Video report and article by Greg Hoare.
The head of a major seafood company in the Scottish Borders says Brexit has "more or less finished" his business.
DR Collin is the biggest employer in Eyemouth, with around 200 workers. James Cook, the firm's Managing Director, says since the Brexit transition period ended they have been unable to export fresh shellfish to the EU, the company's main market.
The problem is the mountain of paperwork seafood exporters have to complete, ranging from obtaining health certificates (each one can take hours per shipment), to completing customs documents.
Much of this paperwork is new, and as full details of the UK's Brexit trade deal with the EU were only published hours before the deadline, companies say they haven't had time to prepare.
One mistake can mean delays, and can even see shipments being turned back at the border.
James Withers, the head of trade group Scotland Food & Drink, says this is particularly damaging to seafood companies, who have to get a fresh (sometimes live) product to its destination within 24 hours.
DR Collin is one such company, and Mr Cook told Representing Border "it's more or less finished the business. We can't sell anything. The UK market as we know is closed at the moment, and our European market for our premium product, that's closed as well, we can't get anything out of the country."
A UK Government spokesperson said it is working closely with the seafood industry to resolve any problems, but urged exporters to "check they have entered in details correctly."
It went on to say "we urge the Scottish Government to ensure they have appropriate staffing levels in place at hubs in their area to certify documentation and ensure there are no delays."
That response infuriated Mr Withers, of Scotland Food & Drink, who said "for any minister to say businesses weren't prepared, would suggest they're detached a little bit from reality."
He called for an end to "political mud-slinging", and urged the governments to fix the issues affecting businesses immediately.
Other industry leaders agree something needs to be done, and say financial compensation will almost certainly be necessary.
Simon Macdonald, Chair of the West Coast Regional Inshore Fisheries Group, said fishing businesses have faced a "perfect storm", and more support was essential.
It isn't just exporters who are affected, but also the individual fishermen who supply them.
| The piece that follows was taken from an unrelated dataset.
Values estimated by a neural network for materials that may not exist:

Within ML-HSE06, Cd3Al2Ge3O12 (Ia-3d) is found to have an estimated E_gap of 4.22 eV. Within ML-DD-RSH-CAM with spin-orbit coupling, cubic Ra4Bi2S5O2 (P-43m, no. 215) is found to have an estimated E_gap of 2.50 eV. hexagonal Ca4Ga8Cu21Pt3 (P63mc, no. 186) was studied in ML-HSE06, where its estimated E_gap equals 0.00 eV. Within ML-HSE06, rhombohedral Cs4LaNd2ScTe4S4 (R3m, no. 160) (remark: 4f levels left out) is found to have an estimated E_gap of 1.82 eV. CeO2 (Fm-3m) was studied in ML-HSE06, where its estimated E_gap equals 3.49 eV. rhombohedral RbRh(SO4)2 (R3m, no. 160) was studied in ML-HSE06, where its estimated E_gap equals 3.59 eV. monoclinic LiCaBrCl2 (P21/m, no. 11) was studied in ML-HSE06, where its estimated E_gap equals 6.40 eV. Within ML-HSE06, tetragonal Ni5Ga4Ge (P4/m, no. 83) is found to have an estimated E_gap of 0.00 eV. Within ML-HSE06, tetragonal CdZr3N4 (I4/mmm, no. 139) is found to have an estimated E_gap of 0.00 eV. orthorhombic K2Sn2Se3 (Pmmn, no. 59) was studied in ML-G0W0 with spin-orbit coupling, where its estimated E_gap equals 2.02 eV. rhombohedral NaPt12Cl22F29 (R-3, no. 148) was studied in ML-HSE06, where its estimated E_gap equals 2.25 eV. Within ML-HSE06, hexagonal NdSi3N9·3H2O (P-6, no. 174) (remark: 4f levels left out) is found to have an estimated E_gap of 5.35 eV. cubic LiAlO2 (Fd-3m, no. 227) was studied in ML-HSE06+D3, where its estimated E_gap equals 8.30 eV. Within ML-HSE06, triclinic AuI3 (P-1, no. 2) is found to have an estimated E_gap of 0.82 eV. Within ML-HSE06, orthorhombic Rb7Ti2TlSe6S4 (P212121, no. 19) is found to have an estimated E_gap of 2.15 eV. Within ML-HSE06, orthorhombic KBiTi2O6 (Pmn21, no. 31) is found to have an estimated E_gap of 3.89 eV. triclinic Nb2V2Te12MoS2 (P1, no. 1) was studied in ML-HSE06, where its estimated E_gap equals 0.40 eV. Within ML-HSEsol, triclinic Li7MgCd4AlIr3O16 (P1, no. 1) is found to have an estimated E_gap of 1.20 eV. Within ML-GW (G₀W₀@r²SCAN), monoclinic BaTi2O5 (C2/m, no. 12) is found to have an estimated E_gap of 3.83 eV. Dy3Sb5O12 (I-43m) was studied in ML-HSE06 (remark: 4f levels left out), where its estimated E_gap equals 4.30 eV. Within ML-HSE06, orthorhombic ordered PaTl2I3.5Br2Cl0.5 (Cmcm, no. 63) is found to have an estimated E_gap of 2.63 eV. triclinic SbAsTeO8 (P-1, no. 2) was studied in ML-HSE06, where its estimated E_gap equals 3.26 eV. tetragonal YUTl4O3F7 (P-421m, no. 113) was studied in ML-HSE06, where its estimated E_gap equals 3.42 eV. Within ML-HSE06, orthorhombic BeGa2Se4 (Pnma, no. 62) is found to have an estimated E_gap of 2.26 eV.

The head of DR Collin says he's doing all he can to keep local fishermen in business, but has had to ask some to stop fishing, because he won't be able to sell their product.
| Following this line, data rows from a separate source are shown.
formula  symmetry  system  functional  predicted surface bandgap E$_g$ [eV]
orthorhombic Sc$_2$O$_3$(010) surface  Pna2$_1$  -  ML-r²SCAN  3.70
RbNbTe2  P63/mmc  (21-30) surface  ML-r²SCAN  0.11
monoclinic VPO$_4$(011) surface  P2$_1$/c  -  ML-r2SCAN+U  0.95
hexagonal LiBaSrBiSe(11$\bar{2}$0) surface  P6$_3$mc  -  ML-r²SCAN  1.11
triclinic Ga$_3$TaO$_7$(100) surface  P$\bar{1}$  -  ML-r²SCAN  3.32
hexagonal Y$_3$AlFeS$_7$(10$\bar{1}$0) surface  P6$_3$  -  ML-r²SCAN  0.60
monoclinic Sr$_2$NbN$_3$(001) surface  C2/c  -  ML-r²SCAN  2.25
NiAg2Sn2MoF12  Pm  (10-1) surface  ML-r2SCAN+U  1.86
orthorhombic ZrSn$_2$O$_6$(110) surface  Imm2  -  ML-r²SCAN  2.24
cubic Sc$_3$In$_5$O$_{12}$(110) surface  Ia$\bar{3}$d  -  ML-r²SCAN  1.76
orthorhombic Ac$_3$YO$_3$N$_2$(100) surface  Pnma  -  ML-r²SCAN  0.90
orthorhombic TlNaS(001) surface  Pnma  -  ML-r²SCAN  1.55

Frazer Scott is a lobster fisherman in the village of Garlieston, in Dumfries and Galloway.
He's also Chair of Galloway Static Gear Inshore Fishermen's Association, and says he, and many others, are not going to sea this week, because there's no guarantee they'll be able to sell their catch.
He feels the risk of wasting time, and money on fuel, is too great.
Mr Scott told Representing Border Brexit was making his business "unviable", and he said the fishing industry had been "sold out" by the UK Government.
Westminister did secure a Brexit deal, avoiding potentially crippling seafood tariffs. However, the problem now is the mountain of paperwork between that fresh tariff-free produce and the plates of European diners.